Monsieur Couture – For his fall 2012 couture collection, designer Jean Paul Gaultier was inspired by the work of poet Alfred de Musset–”Confession of a Child of the Century”, which tells the 19th century story of a man in love with a woman who wears menswear clothing. This influence resulted in a collection of androgynous ensembles featuring top hats, tuxedo jackets, lush furs, art-deco inspired prints and sheer chiffons. A color palette of mostly black with the rare metallic, neutral or jewel toned hue set the stage for an ostentatious showing of pure glamour and elegance. The balance between the masculine and the feminine did not just stop with sharply tailored suits, but could be seen in the juxtaposition of leather vests with sheer tops. For the finale, the show’s “bride” skipped a traditional gown for an ivory jacket matched and matching voluminous skirt.
Valentino’s Dark Romance – Valentino designers Pierpaolo Piccioli and Maria Grazia Chiuri are adding a touch of seduction to their dossier with the label’s fall 2012 couture showing. Of course the sheer, floor-length and long-sleeve gowns which have become almost a requisite for Valentino shows now are still accounted for, but there is some vamp appeal for autumn nonetheless. An example would be the opening look worn by model Frida Gustavvsson featuring a sheer crepe gown with sensual cutouts worn underneath. Also a change of direction can be seen in the array of jumpsuits, tailored pants and crystal embellished sweaters. Eighteenth century influences are spotted in the collection’s detailed brocades, billowing capes and delicate ruffles for the perfect balance between hard and soft elements.
Day to Night Couture – Armani Privé’s fall 2012 collection was inspired by day to night dressing for an outing of pure sophistication.
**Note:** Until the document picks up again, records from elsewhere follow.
DFT results

compound, symmetry, case, theory, remark, result, measured
WTe2, -, two-dimensional (2D) nanosheet, r2SCAN, -, "near-Fermi-level density of states (DOS, window half-width ≈ 0.2 eV) 0.115 states/eV per atom", -
ordered W0.5Mo0.5S1.5Te0.5, -, two-dimensional (2D) nanosheet, r²SCAN+SOC, -, calculated energy gap 1.49 eV, -
ordered GeS0.25Te0.75, Pm, -, GLLB-SC, doubtful, electron effective mass 0.20 m0, -
In6PAs5, P3m1, -, MACE-MPA-0 (machine-learned potential), -, lowest zone-center optical phonon frequency (negative if imaginary) 26.82 cm^-1, -
Ga2AlAs3, P3m1, in the unit cell of Ga2AlP3, PBEsol, without LO-TO splitting, ω_max(Γ) 417 cm^-1, -
BaPbZr2O6, Pmm2, -3% biaxial strain in the (001) plane, HSE06@PBE, -, calculated smallest direct gap 5.108 eV, -
HgSO4, Pmn2_1, -, MACE-MPA-0 (machine-learned potential), -, atomic volume 13.8 Å^3/atom, volume = 12.59 Å³/atom (diffraction)
Sc3AlN4, Pm-3m, -, r2SCAN, without LO-TO splitting, ω_max(Γ) 576 cm^-1, -
ordered Hf0.25Ti0.75N, C2/m, ε_biax = -1% in the (100) plane, PET-OMAD-S (machine-learned potential), -, atomic volume 9.8 Å^3/atom, -
TiSiO4, Cmmm, ε_biax = +3% in the (001) plane, B3LYP, -, calculated smallest direct gap 3.000 eV, -
Ni7Au, P4/mmm, -1.5% biaxial strain in the (001) plane, PBE, -, calculated energy gap 0.00 eV, -
ordered Si0.5Ge0.25Sn0.25, P3m1, -, PET-MAD-S 1.6 (machine-learned potential), without LO-TO splitting, ω_max(Γ) 447 cm^-1, -
IrCu, R-3m, -, optB88-vdW, doubtful: it includes the strain energy of another functional's geometry, formation energy from the elements 0.11 eV/atom, -
TaTiPd2Si4, Pm, at 2.5 GPa, PBEsol, -, "near-Fermi-level density of states (DOS, window half-width ≈ 0.2 eV) 0.370 states/eV per atom", -
Sr2CuO2I2, -, two-dimensional (2D) nanosheet, PBE, -, work function 6.08 eV, -
B3 AlP, -, -, r²SCAN+D3(BJ), -, calculated energy gap 1.92 eV, "band gap = 2.45 eV (300 K, indirect absorption edge)"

Designer Giorgio Armani opened the show with his signature menswear inspired tailoring which then transformed into elegant, floor-length gowns in straight silhouettes. The daytime dressing borrowed soft hues of blue, lilac and mauve while night embraced inky black, midnight blue and metallic accents. Crystal embroidered veils covered models’ faces as they hit the catwalk in body conscious shapes that were drapey yet sensuous all at once. Armani saved the drama for last with a stunning array of black gowns in stone embroidered velvet or silks like starlight twinkling across the night sky.
Saab Splendor – Elie Saab’s fall 2012 haute couture collection once again delivered opulent, elegant gowns for an outing described as “imperial splendor”. Indeed, there is something quite regal about the autumn collection with crystal adorned silk organza and lace detailing for a truly sumptuous vision. The Lebanese designer also embraced a varied color palette of champagne, rose-pink, peacock, sky blue, antiqued gold and jade sometimes accented with abstract patterns. For the finale, Saab presented a bridal gown in silvery organza embossed with gold brocade leaves shimmering like a jewel in a crown.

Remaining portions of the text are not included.